All Products
Search
Document Center

:Install the ack-cgpu component

更新時間:Jun 07, 2024

Container Service for Kubernetes provides the GPU sharing feature that allows multiple prediction models to share one GPU and supports GPU memory isolation based on the NVIDIA kernel mode driver. This topic describes how to install the ack-cgpu component, which can be used to share GPUs, isolate GPU memory, and query GPU allocation information.

Prerequisites

Limits

Do not set the CPU policy to static for nodes that enable GPU sharing.

The following table describes other limits.

Item

Requirement

Kubernetes

Kubernetes 1.12.6 or later

Operating system

Operating systems supported by ACK except Windows

GPU model

For more information about the GPU model supported by ACK, see GPU-accelerated ECS instance types supported by ACK

Step 1: Add labels to GPU-accelerated nodes

  1. Log on to the ACK console. In the left-side navigation pane, click Cluster.

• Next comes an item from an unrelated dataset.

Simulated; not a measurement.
{"formula": "Ag4BiP10", "space_group": "R3m", "property": "Bader charges", "method": {"name": "r²SCAN, with Bader's analysis of the density", "program": "our DFT code", "known_error": "In our tests on over 100 crystals, our DFT code's and VASP's mean charges of an element differed by 0.01 e in the median, and by about 0.3 e at most, in perchlorates, where our DFT code's match a calculation with all the electrons."}, "notes": ["Sites are numbered by element in the order of the structure's list, and are given only where an element's atoms differ by 0.05 e or more.", "A Bader charge is not an oxidation state: in a salt it's usually smaller, and in an alloy it also counts how the atoms share the space.", "Our own script averages the atoms' charges, and gives any maximum of the density on a bond between two like atoms of a non-metal or metalloid to those atoms.", "Electrons between the atoms, as in an electride, count as an atom's unless the density has a maximum there.", "The values leave out spin–orbit coupling."], "structure": {"cell": {"a": 7.589, "c": 18.861}, "sites": [["Ag", "3a", 0, 0, 0], ["Ag", "9b", 0.144, 0.856, 0.4624], ["Bi", "3a", 0, 0, 0.5866], ["P", "3a", 0, 0, 0.1318], ["P", "9b", 0.15, 0.85, 0.3302], ["P", "9b", 0.176, 0.824, 0.8357], ["P", "9b", 0.1758, 0.8242, 0.9517]], "relaxed_in": "r²SCAN", "starting_structure": "a guess, made by putting other elements into another crystal's structure, and relaxing or resizing it with learned potentials"}, "values": {"mean_charges_e": {"Ag": 0.14, "Bi": 0.61, "P": -0.12}, "charges_of_unlike_sites_e": {"Ag1": 0.19, "Ag2": 0.13, "P1": -0.08, "P2": -0.16, "P3": -0.13, "P4": -0.08}, "mean_basin_volumes_Å3": {"Ag": 21.8, "Bi": 27.0, "P": 19.9}}, "ground_state": {"method": "r²SCAN", "program": "our DFT code", "energy_above_hull_meV_per_atom": 33, "magnetic_order": "none"}, "run_times": {"this_property": ["Our DFT code, r²SCAN single point with Bader charges (15 atoms, 7×7×7 k-mesh): 17 s on 16 vCPUs (AMD EPYC)."]}}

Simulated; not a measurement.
{"material": "amorphous Si₀.₇Ge₀.₃O₂ on 4H-SiC", "family": "amorphous insulators on GaN and silicon carbide", "design": {"channel": "4H-SiC", "host": "Si", "guest": "Ge", "share": 0.3, "nitrogen": 0}, "what": "one periodic stack of amorphous Si₀.₇Ge₀.₃O₂ and 4H-SiC(0001), with two interfaces", "formula": "C120Ge11H24O84Si145", "method": "Quenched from the melt with the learned potential PET-MAD, and partly relaxed in r²SCAN with the channel's inner planes held. The barriers use this stack's line-up, HSE06 edges for the channel, and dielectric-dependent PBE0 edges for the vibrating glass. The channel is two mirrored halves, whose backs are capped with hydrogen and face each other across a gap.", "check_against_measurements": {"summary": "Barriers for holes were compared with 18 photoemission values from three groups, mostly of simple oxides on GaN. A change of insulator within one group's values was 0.63 eV off, against 1.03 eV for predicting no change, but among the metal oxides alone it was hardly better than predicting no change. Barriers for electrons failed the same check (1.6 eV off, no better than no change), and oxynitrides, the interface's own dipole and the other properties are unchecked.", "properties": {"barrier for holes": {"bar": "missed, with an error in a change of 0.63 eV, where 0.5 was allowed and predicting no change gives 1.03", "least_change_taken_as_resolved": "0.65 eV"}}, "failed": {"barrier for electrons": "an error in a change of 1.63 eV, against a bar of 0.50 and 1.60 for predicting no change"}}, "known_limit": "Against 12 measured cases on GaN and SiC, ten of this method's conduction edges were within about 0.8 eV, as often high as low. MgO's was about 3 eV too low, and that of an oxide of Al and Ti 1.5 eV too high. So a change in the barrier for electrons between insulators was no better than predicting none.", "caveats": ["By our own rule, a cell is partly crystallised if its cations' strongest Bragg peak is over half a perfect crystal's. Glassy ones have 0.15 to 0.4 of it, and some lie between.", "The hybrid's gaps of these glasses can miss those of real films by about 2 eV either way. Silica's is 9.9 eV against a measured 8.9 (Afanas'ev and Stesmans, 2000), and MgO's barriers on GaN are 2.3 eV for holes and 0.1 for electrons, against a measured 1.2 and 2.8 (Supardan and colleagues, 2019)."], "against_photoemission": "This very pair wasn't compared. In the check's SiO₂ on 4H-SiC, the insulator's conduction edge over the channel's valence edge is 0.13 eV above one group's measured value, and the barrier for holes is 0.88 eV above one group's measured value. This design may miss by another amount.", "quench_ps": 13.8, "partly_crystallised": false, "strongest_bragg_peak_of_the_cations": 0.176, "barriers_ev": {"electrons": 1.626, "holes": 3.392}, "r2scan_gap_at_one_k_point_ev": 3.074, "largest_force_left_ev_angstrom": 0.112, "structure_from_learned_potential": {"lattice_angstrom": [[9.228, 5.328, 0.0], [-9.228, 5.328, 0.0], [0.0, 0.0, 47.806]], "sites_fractional": [["Si", 0.0156, 0.5118, 0.5756], ["Si", 0.1703, 0.8385, 0.5716], ["Si", 0.0014, 0.0029, 0.5725], ["Si", 0.1676, 0.3338, 0.5734], ["Si", 0.3433, 0.6703, 0.574], ["Si", 0.3365, 0.171, 0.5714], ["Si", 0.5046, 0.5053, 0.572], ["Si", 0.6711, 0.8384, 0.5707], ["Si", 0.4959, 0.0042, 0.5747], ["Si", 0.677, 0.3432, 0.5754], ["Si", 0.8368, 0.6698, 0.5737], ["Si", 0.8355, 0.17, 0.5728], ["C", 0.1766, 0.673, 0.5606], ["C", 0.3355, 0.0043, 0.5584], ["C", 0.1683, 0.1693, 0.5597], ["C", 0.3349, 0.5012, 0.56], ["C", 0.5028, 0.8396, 0.5606], ["C", 0.5072, 0.3386, 0.5608], ["C", 0.6713, 0.6704, 0.5593], ["C", 0.8373, 0.0054, 0.5586], ["C", 0.6668, 0.1707, 0.562], ["C", 0.8432, 0.5058, 0.5613], ["C", 0.0012, 0.8357, 0.5601], ["C", 0.0029, 0.3391, 0.5612], ["Si", 0.1683, 0.6673, 0.5208], ["Si", 0.3339, 0.0005, 0.5199], ["Si", 0.1666, 0.167, 0.5203], ["Si", 0.3332, 0.5001, 0.5206], ["Si", 0.4997, 0.8346, 0.5207], ["Si", 0.5018, 0.3342, 0.5208], ["Si", 0.6677, 0.6671, 0.5202], ["Si", 0.8341, 0.001, 0.5199], ["Si", 0.6661, 0.1673, 0.5214], ["Si", 0.8354, 0.5007, 0.5213], ["Si", 0.9997, 0.8335, 0.5205], ["Si", 0.0004, 0.3348, 0.5211], ["C", 0.1667, 0.5, 0.5075], ["C", 0.3333, 0.8333, 0.5075], ["C", 0.1667, 1.0, 0.5075], ["C", 0.3333, 0.3333, 0.5075], ["C", 0.5, 0.6667, 0.5075], ["C", 0.5, 0.1667, 0.5075], ["C", 0.6667, 0.5, 0.5075], ["C", 0.8333, 0.8333, 0.5075], ["C", 0.6667, 1.0, 0.5075], ["C", 0.8333, 0.3333, 0.5075], ["C", 0.0, 0.6667, 0.5075], ["C", 0.0, 0.1667, 0.5075], ["Si", 0.1667, 0.5, 0.4679], ["Si", 0.3333, 0.8333, 0.4679], ["Si", 0.1667, 1.0, 0.4679], ["Si", 0.3333, 0.3333, 0.4679], ["Si", 0.5, 0.6667, 0.4679], ["Si", 0.5, 0.1667, 0.4679], ["Si", 0.6667, 0.5, 0.4679], ["Si", 0.8333, 0.8333, 0.4679], ["Si", 0.6667, 1.0, 0.4679], ["Si", 0.8333, 0.3333, 0.4679], ["Si", 0.0, 0.6667, 0.4679], ["Si", 0.0, 0.1667, 0.4679], ["C", 0.1667, 0.6667, 0.4547], ["C", 0.3333, 0.0, 0.4547], ["C", 0.1667, 0.1667, 0.4547], ["C", 0.3333, 0.5, 0.4547], ["C", 0.5, 0.8333, 0.4547], ["C", 0.5, 0.3333, 0.4547], ["C", 0.6667, 0.6667, 0.4547], ["C", 0.8333, 0.0, 0.4547], ["C", 0.6667, 0.1667, 0.4547], ["C", 0.8333, 0.5, 0.4547], ["C", 0.0, 0.8333, 0.4547], ["C", 0.0, 0.3333, 0.4547], ["Si", 0.1667, 0.6667, 0.4152], ["Si", 0.3333, 0.0, 0.4152], ["Si", 0.1667, 0.1667, 0.4152], ["Si", 0.3333, 0.5, 0.4152], ["Si", 0.5, 0.8333, 0.4152], ["Si", 0.5, 0.3333, 0.4152], ["Si", 0.6667, 0.6667, 0.4152], ["Si", 0.8333, 0.0, 0.4152], ["Si", 0.6667, 0.1667, 0.4152], ["Si", 0.8333, 0.5, 0.4152], ["Si", 0.0, 0.8333, 0.4152], ["Si", 0.0, 0.3333, 0.4152], ["C", 1.0, 0.5, 0.4022], ["C", 0.1667, 0.8333, 0.4022], ["C", 0.0, 0.0, 0.4022], ["C", 0.1667, 0.3333, 0.4022], ["C", 0.3333, 0.6667, 0.4022], ["C", 0.3333, 0.1667, 0.4022], ["C", 0.5, 0.5, 0.4022], ["C", 0.6667, 0.8333, 0.4022], ["C", 0.5, 1.0, 0.4022], ["C", 0.6667, 0.3333, 0.4022], ["C", 0.8333, 0.6667, 0.4022], ["C", 0.8333, 0.1667, 0.4022], ["Si", 1.0, 0.5, 0.3626], ["Si", 0.1667, 0.8333, 0.3626], ["Si", 0.0, 0.0, 0.3626], ["Si", 0.1667, 0.3333, 0.3626], ["Si", 0.3333, 0.6667, 0.3626], ["Si", 0.3333, 0.1667, 0.3626], ["Si", 0.5, 0.5, 0.3626], ["Si", 0.6667, 0.8333, 0.3626], ["Si", 0.5, 1.0, 0.3626], ["Si", 0.6667, 0.3333, 0.3626], ["Si", 0.8333, 0.6667, 0.3626], ["Si", 0.8333, 0.1667, 0.3626], ["C", 0.1667, 0.6667, 0.3494], ["C", 0.3333, 0.0, 0.3494], ["C", 0.1667, 0.1667, 0.3494], ["C", 0.3333, 0.5, 0.3494], ["C", 0.5, 0.8333, 0.3494], ["C", 0.5, 0.3333, 0.3494], ["C", 0.6667, 0.6667, 0.3494], ["C", 0.8333, 0.0, 0.3494], ["C", 0.6667, 0.1667, 0.3494], ["C", 0.8333, 0.5, 0.3494], ["C", 0.0, 0.8333, 0.3494], ["C", 0.0, 0.3333, 0.3494], ["H", 0.1667, 0.6667, 0.327], ["H", 0.3333, 0.0, 0.327], ["H", 0.1667, 0.1667, 0.327], ["H", 0.3333, 0.5, 0.327], ["H", 0.5, 0.8333, 0.327], ["H", 0.5, 0.3333, 0.327], ["H", 0.6667, 0.6667, 0.327], ["H", 0.8333, 0.0, 0.327], ["H", 0.6667, 0.1667, 0.327], ["H", 0.8333, 0.5, 0.327], ["H", 0.0, 0.8333, 0.327], ["H", 0.0, 0.3333, 0.327], ["Si", 0.9883, 0.4942, 0.9981], ["Si", 0.1682, 0.8342, 0.9997], ["Si", 0.0019, 0.0055, 0.0023], ["Si", 0.1649, 0.3346, 0.0014], ["Si", 0.3311, 0.668, 0.001], ["Si", 0.3289, 0.1676, 0.0014], ["Si", 0.4948, 0.5014, 0.0009], ["Si", 0.6679, 0.8344, 0.9983], ["Si", 0.4986, 0.0018, 0.9998], ["Si", 0.6641, 0.3481, 0.9996], ["Si", 0.8373, 0.6787, 0.9993], ["Si", 0.8337, 0.1725, 0.9975], ["C", 0.16, 0.6632, 0.0124], ["C", 0.3329, 0.0018, 0.0133], ["C", 0.1663, 0.1703, 0.0155], ["C", 0.3306, 0.5024, 0.0136], ["C", 0.5021, 0.8359, 0.0129], ["C", 0.4957, 0.3351, 0.0136], ["C", 0.6659, 0.6686, 0.0126], ["C", 0.831, 0.0037, 0.0119], ["C", 0.6663, 0.1746, 0.0105], ["C", 0.8328, 0.5082, 0.0129], ["C", 0.0038, 0.8384, 0.0133], ["C", 0.9971, 0.3346, 0.0127], ["Si", 0.1646, 0.6654, 0.0522], ["Si", 0.3331, 0.0001, 0.0527], ["Si", 0.1667, 0.1672, 0.0538], ["Si", 0.3328, 0.5005, 0.053], ["Si", 0.501, 0.8339, 0.0524], ["Si", 0.4995, 0.3335, 0.053], ["Si", 0.6667, 0.6671, 0.0524], ["Si", 0.8323, 0.001, 0.0522], ["Si", 0.6668, 0.1683, 0.0517], ["Si", 0.8337, 0.5019, 0.0524], ["Si", 0.001, 0.8337, 0.0528], ["Si", 0.9992, 0.3334, 0.0524], ["C", 0.1667, 0.5, 0.0657], ["C", 0.3333, 0.8333, 0.0657], ["C", 0.1667, 1.0, 0.0657], ["C", 0.3333, 0.3333, 0.0657], ["C", 0.5, 0.6667, 0.0657], ["C", 0.5, 0.1667, 0.0657], ["C", 0.6667, 0.5, 0.0657], ["C", 0.8333, 0.8333, 0.0657], ["C", 0.6667, 1.0, 0.0657], ["C", 0.8333, 0.3333, 0.0657], ["C", 0.0, 0.6667, 0.0657], ["C", 0.0, 0.1667, 0.0657], ["Si", 0.1667, 0.5, 0.1053], ["Si", 0.3333, 0.8333, 0.1053], ["Si", 0.1667, 1.0, 0.1053], ["Si", 0.3333, 0.3333, 0.1053], ["Si", 0.5, 0.6667, 0.1053], ["Si", 0.5, 0.1667, 0.1053], ["Si", 0.6667, 0.5, 0.1053], ["Si", 0.8333, 0.8333, 0.1053], ["Si", 0.6667, 1.0, 0.1053], ["Si", 0.8333, 0.3333, 0.1053], ["Si", 0.0, 0.6667, 0.1053], ["Si", 0.0, 0.1667, 0.1053], ["C", 0.1667, 0.6667, 0.1185], ["C", 0.3333, 0.0, 0.1185], ["C", 0.1667, 0.1667, 0.1185], ["C", 0.3333, 0.5, 0.1185], ["C", 0.5, 0.8333, 0.1185], ["C", 0.5, 0.3333, 0.1185], ["C", 0.6667, 0.6667, 0.1185], ["C", 0.8333, 0.0, 0.1185], ["C", 0.6667, 0.1667, 0.1185], ["C", 0.8333, 0.5, 0.1185], ["C", 0.0, 0.8333, 0.1185], ["C", 0.0, 0.3333, 0.1185], ["Si", 0.1667, 0.6667, 0.158], ["Si", 0.3333, 0.0, 0.158], ["Si", 0.1667, 0.1667, 0.158], ["Si", 0.3333, 0.5, 0.158], ["Si", 0.5, 0.8333, 0.158], ["Si", 0.5, 0.3333, 0.158], ["Si", 0.6667, 0.6667, 0.158], ["Si", 0.8333, 0.0, 0.158], ["Si", 0.6667, 0.1667, 0.158], ["Si", 0.8333, 0.5, 0.158], ["Si", 0.0, 0.8333, 0.158], ["Si", 0.0, 0.3333, 0.158], ["C", 1.0, 0.5, 0.1711], ["C", 0.1667, 0.8333, 0.1711], ["C", 0.0, 0.0, 0.1711], ["C", 0.1667, 0.3333, 0.1711], ["C", 0.3333, 0.6667, 0.1711], ["C", 0.3333, 0.1667, 0.1711], ["C", 0.5, 0.5, 0.1711], ["C", 0.6667, 0.8333, 0.1711], ["C", 0.5, 1.0, 0.1711], ["C", 0.6667, 0.3333, 0.1711], ["C", 0.8333, 0.6667, 0.1711], ["C", 0.8333, 0.1667, 0.1711], ["Si", 1.0, 0.5, 0.2107], ["Si", 0.1667, 0.8333, 0.2107], ["Si", 0.0, 0.0, 0.2107], ["Si", 0.1667, 0.3333, 0.2107], ["Si", 0.3333, 0.6667, 0.2107], ["Si", 0.3333, 0.1667, 0.2107], ["Si", 0.5, 0.5, 0.2107], ["Si", 0.6667, 0.8333, 0.2107], ["Si", 0.5, 1.0, 0.2107], ["Si", 0.6667, 0.3333, 0.2107], ["Si", 0.8333, 0.6667, 0.2107], ["Si", 0.8333, 0.1667, 0.2107], ["C", 0.1667, 0.6667, 0.2239], ["C", 0.3333, 0.0, 0.2239], ["C", 0.1667, 0.1667, 0.2239], ["C", 0.3333, 0.5, 0.2239], ["C", 0.5, 0.8333, 0.2239], ["C", 0.5, 0.3333, 0.2239], ["C", 0.6667, 0.6667, 0.2239], ["C", 0.8333, 0.0, 0.2239], ["C", 0.6667, 0.1667, 0.2239], ["C", 0.8333, 0.5, 0.2239], ["C", 0.0, 0.8333, 0.2239], ["C", 0.0, 0.3333, 0.2239], ["H", 0.1667, 0.6667, 0.2462], ["H", 0.3333, 0.0, 0.2462], ["H",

  2. On the Clusters page, find the cluster that you want to manage and click its name. In the left-side pane, choose Nodes > Nodes.

  3. In the upper-right corner of the Nodes page, click Manage Labels and Taints.

  4. On the Labels tab of the Manage Labels and Taints page, select the nodes that you want to manage and click Add Label.

  5. In the Add dialog box, configure the Name and Value parameters, and then click OK.

    To enable cGPU, you must set the Name parameter to cgpu and Value parameter to true.

Important

To disable cGPU, set the Name parameter to cgpu and Value parameter to false. You cannot disable cGPU by deleting the cgpu label.

Step 2: Install the ack-cgpu component on the labeled nodes

  1. On the Clusters page, find the cluster that you want to manage and click its name. In the left-side pane, choose Applications > Helm.

  2. In the upper-left corner of the Helm page, click Deploy. In the Deploy panel, select ack-cgpu for the Chart parameter and configure other parameters based on the on-screen instructions to install the ack-cgpu component.

    On the Helm page, if the status of ack-cgpu changes to Deployed, ack-cgpu is deployed.